United We Paint
On Monday, December 3, 53 members of the community came to the UT Performing Arts Center to create a giant American flag for display outside Bass Concert Hall.
By Robert Faires, Fri., Dec. 7, 2001

"She's the emblem of/The land I love ..." -- George M. Cohan
Ever since September 11, Americans of all stripes (and stars, I suppose) have been rediscovering what a certain Yankee Doodle Dandy told us 95 years ago: that the flag is a grand old symbol for communicating your feelings for this country. To that end, they have been proudly brandishing the star-spangled banner on cars and clothing, and outside their homes and the places they work.

The staff of the UT Performing Arts Center wanted to do the same thing outside their workplace, but not with the same old, same Old Glory. They had a vision of a flag that was also a work of art and a creation of the community: a Stars & Stripes hand-painted by folks from all over Austin and bearing their personal messages and creative flourishes.
So on Monday, December 3, they invited all comers to the PAC scene shop to make a flag. Spread across the floor was a 26-by-50-foot canvas surrounded by buckets, brushes, and about 30 gallons of red, white, and blue paint. Under the supervision of scene shop manager Karen Maness, participants first painted in the 13 stripes and 50 stars in their traditional colors, but then were set free to make their mark on the flag in whatever way moved them. Some embellished the stars in the upper left, some added smaller six-pointed stars elsewhere. A number contributed peace symbols and handprints; a few children left tiny footprints as well. One participant spangled the flag with flying birds. Another painted an entire smaller version of Old Glory in the lower right corner. And many expressed themselves in words: "hope," "freedom," "choose love," "keep the faith," "4ever in our prayers," "proud to be American." They drew on sentiments from the past (Cicero's "Hanc rem publicam salvam esse volumus" [We wish the republic to be safe] and the Book of Psalms' "So teach us to number our days that we may apply ourselves to wisdom") and from the wellspring of our country's identity ("Oh, say does that star-spangled banner yet wave," "Out of many, one").
By the end of the workday, 53 volunteers had contributed to the flag. Most were PAC employees, but there were also representatives of government agencies and the media (including this writer, who painted the word "indivisible") and a few folks who listed their affiliation on the project sign-in sheet as simply "citizen." Tuesday morning, the flag was taken to the front of Bass Concert Hall and put on display.

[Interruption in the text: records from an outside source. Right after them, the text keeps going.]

Calculated results with some random noise added

A complex of gallium replacing a hafnium atom and tantalum at a hafnium site in Hf0.5Zr0.5O2 in hafnia's polar orthorhombic form, with Hf and Zr in alternate (001) planes was studied in approximate HSE06 (remark: some electrons of Ga_Hf–Ta_Hf(-4) may be the host's own; the host may rearrange around Ga_Hf–Ta_Hf(-4); some electrons of Ta_Hf(-3) may be the host's own), where its energy released by the reaction Ga_Hf(-1) + Ta_Hf(-3) → Ga_Hf–Ta_Hf(-4) equals -0.48 eV.
Within approximate HSE06, Al on Ga's site next to Zn on Ga's site in wurtzite GaN is found to have a binding energy (positive if they attract) (between neutral defects) of -0.02 eV.
Within approximate HSE06, diffusing N interstitials, q = +1 in Si (diamond-cubic) (remark: The lowest form's or the saddle's largest moves, in the smaller cell and then in HSE06, add up to over 0.8 Å, so HSE06's value is less sure) is found to have a migration enthalpy (along [0 1 1]) of 1.57 eV.
Within approximate HSE06, interstitial Zn in the 0 charge state in SiC (4H) is found to have a long-range migration barrier (within the (0 0 1) plane) of 0.8 eV.
A Si_Hf substitution in HfO2 (Pca21) was studied in approximate HSE06, where its 0/-1 charge-state transition energy above the VBM equals 4.69 eV.
Within approximate HSE06, an Y atom occupying a Zr site beside N replacing an O atom in monoclinic ZrO2 (P21/c) (remark: N_O–Y_Zr(+6) has rearranged away from the named sites; the host may rearrange around N_O–Y_Zr(+6); N_O–Y_Zr(+6) may not be converged; the host may rearrange around Y_Zr(+1)) is found to have a Fermi-level-dependent binding energy at the host's own trapped hole's level of 0.95 eV.
Hf on La's site next to N on O's site in A-La2O3 was studied in approximate HSE06, where its binding energy for E_F pinned at the conduction band's bottom equals 0.54 eV.
The Al_Si-B_Si pair in β-Si3N4 was studied in approximate HSE06, where its fixed-charge binding energy (q = -1) equals 0.33 eV.
Zn migration by the interstitial mechanism in C (Fd-3m) (diamond-cubic, charge 0) was studied in approximate r2SCAN (remark: At the lowest form the closed shell isn't the lowest electronic state; In r2SCAN, at the lowest form, the triplet lies only -0.04 eV from the closed shell before it relaxes, and no path was calculated in it), where its activation energy for migration (along [1 0 -1]) equals 1.7 eV.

Estimated by a model fitted to DFT

According to surrogate DFT (r2SCAN), vacancy-mediated tungsten diffusion on the zinc sublattice in zinc-blende ZnSe in F-43m, cubic (q = +2) has a migration barrier of 2.02 eV.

Like other similar projects initiated in the wake of the terrorist attacks, the PAC flag stands as not only an expression of unity within the USA but a metaphor for the country itself. It is the work of many hands and features many voices, each speaking his or her mind openly. It contains remarks that are diverse and sometimes contradictory. One can even see civic conversations taking place within it: The phrase "One nation under God" sits below the question "Whose God?" In the sentiment "Forgive us," the word "us" is marked through and replaced with "them." So much is being said and in so many ways that the whole can't help but be somewhat messy, but it is also crowded with meaning and is, in the end, beautiful. It is democracy embodied in an arrangement of bars and stars. It's a grand old flag, indeed.